From the legendary Maradona to Messi, here are the best number 10s to suit up for La Albiceleste.
A pure genius with the football, Maradona took the sports world by storm in the 1980s. A prolific scorer, dribbler, and passer, Maradona shined in the 1986 World Cup in Mexico, where he scored 10 of his team's 14 goals, including the infamous ‘Hand of God' goal and the ‘Goal of the Century' four minutes later that helped beat England en route to the finals.
Maradona peaked at the club level with Napoli, winning 2 Italian championships, a UEFA Cup, and an Italian Super Super Cup. He narrowly missed out on a second consecutive World Cup in 1990.
The 7-time Ballon d'Or winner has played 171 games for La Albiceleste and scored 96 times, a team record. After helping his side win the gold medal in the 2008 Beijing Olympics, Messi's international career has experienced a mix of ups and downs. He led Argentina to a runner-up in World Cup 2014 and a runner-up in Copa América three times: 2007, 2015, and 2016. After losing the Copa América 2016, he briefly retired and returned to play in the 2018 World Cup.
But Messi's patience and pertinacity have paid off. Messi led Argentina to their first Copa America title in 2021 and is set to appear in yet another World Cup final in Qatar.
There can be little argument to say that Messi has more than fulfilled the number 10 shirt. He's undoubtedly the number 10 icon the future looks up to now.
Omar Sivori preceded the trickery and creative intuition of Maradona and Messi. The 1961 Ballon D'or winner danced with the ball around defenders, often nutmegging them to their embarrassment.

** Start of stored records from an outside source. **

Simulation summary

| compound | symmetry | case | method | remark | energy of substitution [eV] |
|---|---|---|---|---|---|
| intermetallic CoNi3Cu2Al6 | Amm2, no. 38 | Si_Al (next to 6 Al, 2 Cu and 6 Ni), 1/12 substitution | r2SCAN+rVV10+SOC | doubtful: it includes the strain energy of another functional's geometry | 0.54 |
| titanium tantalum carbide (TiTaC2) | P4mm, no. 99 | Pb_Ta (site 1 of 3), 1/12 substitution | r²SCAN | - | 8.77 |
| Ba3MnSn2O9 | P-3m1 | Bi substituting for Sn, 1 in 4 | r²SCAN | doubtful: it includes the strain energy of another functional's geometry | 2.62 |
| TaWCo9Cu | R3m | Ti substituting for Ta, 1 in 4 | r²SCAN | doubtful | -0.51 |
| 6H-barium titanium oxide | - | Zr_Ti (site 1 of 2), 1/6 substitution | r2SCAN+D3(BJ) | - | -0.90 |
| intermetallic AuCuSn2 | P-1, no. 2 | Sb_Sn (site 3 of 3), 1/12 substitution | PET-OMat-S (machine-learned potential) | doubtful | 0.30 |
| iron cobalt aluminum carbide (FeCo2AlC) | P2/m, no. 10 | Mn_Fe, 1/6 substitution | r2SCAN+rVV10 | doubtful: it includes the strain energy of another functional's geometry | -0.28 |
| CaCuF5 | C2/c | Na substituting for Ca, 1 in 4 | HSE06 | not the ground state; doubtful | 7.82 |
| Hf2Ti2SnS10 | - | Cl substituting for S (next to 1 Sn and 2 Ti) in a sheet, 1 in 30 | PBEsol | - | -1.11 |
| zirconium gold germanide (ZrAuGe2) | C2/m, no. 12 | Cd_Au, 1/8 substitution | HSE06 | doubtful: it includes the strain energy of another functional's geometry | -0.03 |
| BaIrO3 | C2/c | K substituting for Ba (10-fold site), 1 in 6 | HSE06 | doubtful: it includes the strain energy of another functional's geometry | 3.55 |
| calcium palladium nickel arsenide (Ca2PdNi3As4) | P-4m2, no. 115 | Au_Pd, 1/4 substitution | r2SCAN+SOC | doubtful: it includes the strain energy of another functional's geometry | 0.73 |
| NaHF2 | Pnnm | Cd substituting for Na, 1 in 8 | MACE-MPA-0+D3(BJ) (machine-learned potential) | - | 3.13 |
| calcium iridium oxide (Ca5Ir3O12) | P-62m, no. 189 | B_O (5-fold site), 1/24 substitution | HSE06 | - | 5.83 |
| inverse Heusler Fe2CoGe | - | Be_Co, 1/8 substitution | r2SCAN+rVV10 | - | 0.66 |
| calcium iridate | P6322, no. 182 | Ga_Ir, 1/6 substitution | PET-OMAD-S (machine-learned potential) | - | -2.41 |
| ordered Cd0.5Hg0.5Se0.75Te0.25 | P1, no. 1 | Bi_Hg (next to 2 Se and 2 Te), 1/8 substitution | PBEsol | - | 1.05 |
| VPt3S4Se4 | - | Fe_Pt (next to 3 S and 3 Se) in a sheet, 1/9 substitution | BLYP | doubtful: it includes the strain energy of another functional's geometry | 0.38 |
| B20 PtAl | P213 | Ir substituting for Pt, 1 in 16 | LDA | doubtful: it includes the strain energy of another functional's geometry | 0.63 |
| In2Al6AsSb7 | P3m1 | Pb substituting for In (next to 3 As and 1 Sb), 1 in 6 | HSE06 | doubtful: it includes the strain energy of another functional's geometry | 1.27 |
| intermetallic Zr6IrSn2 | P-62m, no. 189 | As_Sn, 1/6 substitution | SevenNet-0 (machine-learned potential) | - | -1.24 |
| MgO2 | Pa-3 | B substituting for O, 1 in 32 | LDA | doubtful: it includes the strain energy of another functional's geometry | 3.99 |
| Sn3Si5Ge8 | R3m | Sb substituting for Ge (site 5 of 8), 1 in 24 | r²SCAN | - | 0.81 |
| beta-cadmium(II) oxalate | - | Ge_C, 1/8 substitution | HSE06 | - | 0.95 |
| Sc4GeCBi | P21/m, no. 11 | Cd_Bi, 1/4 substitution | r2SCAN+SOC | doubtful: it includes the strain energy of another functional's geometry | 1.11 |
| TiTa5Al2C4 | P-3m1 | Zr substituting for Ta (site 2 of 3), 1 in 20 | PBEsol | - | -0.28 |
| In3NP2 | Imm2, no. 44 | S_P, 1/10 substitution | LDA | doubtful: it includes the strain energy of another functional's geometry | -0.68 |
| GaAl5As5Sb | P3m1, no. 156 | Te_Sb, 1/4 substitution | PBEsol | doubtful | -0.05 |
| ordered W0.5Mo0.5Pt | Pm, no. 6 | Re_Mo (next to 2 Mo, 8 Pt and 2 W), 1/8 substitution | r²SCAN | - | 0.26 |
| ordered In0.5Ga0.5S0.5Se0.5 | C2/m, no. 12 | Pb_Ga, 1/6 substitution | LDA | doubtful: it includes the strain energy of another functional's geometry | 0.94 |
| intermetallic RuAl3 | P42/mnm, no. 136 | B_Al (9-fold site), 1/24 substitution | BEEF-vdW | doubtful: it includes the strain energy of another functional's geometry | 2.11 |
| cubic niobium stannide | - | Be_Sn, 1/8 substitution | MACE-MPA-0 (machine-learned potential) | - | 1.14 |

After leading Argentina to the 1957 South American Championship, Italian giants Juventus made Sivori the world's most expensive footballer upon a £91,000 transfer from River Plate. The diminutive forward led the Old Lady to three Serie A titles, forming a formidable partnership with attacking teammates Giampiero Boniperti and John Charles; together, they became known as the Trio Magico. The once-dubbed “Maradona of the 60s,” Sivori passed away in 2005.
Juan Roman Riquelme
The Boca Juniors legend Riquelme became known for his unreal vision, passing ability, and creativity on the ball. He helped the team win three Copa Libertadores and five Argentinian titles.
The four-time Argentina footballer of the year helped La Albiceleste to a 2008 Olympic gold medal and 2007 Copa America runner-up.
The original number 10, Riquelme and Messi share the same birthday!
Ariel Ortega wore the number 10 shirt for Argentina for two World Cup campaigns, earning himself 87 caps and a 1996 silver medal. While a fantastic dribbler and pure technician on the pitch, the mercurial Ortega never fully lived up to his potential as the next Maradona.
He's often remembered for the infamous head-butt on Dutch goalie Edwin Van der Sar in the quarter-finals of the 1998 World Cup after the two had a “minor disagreement.”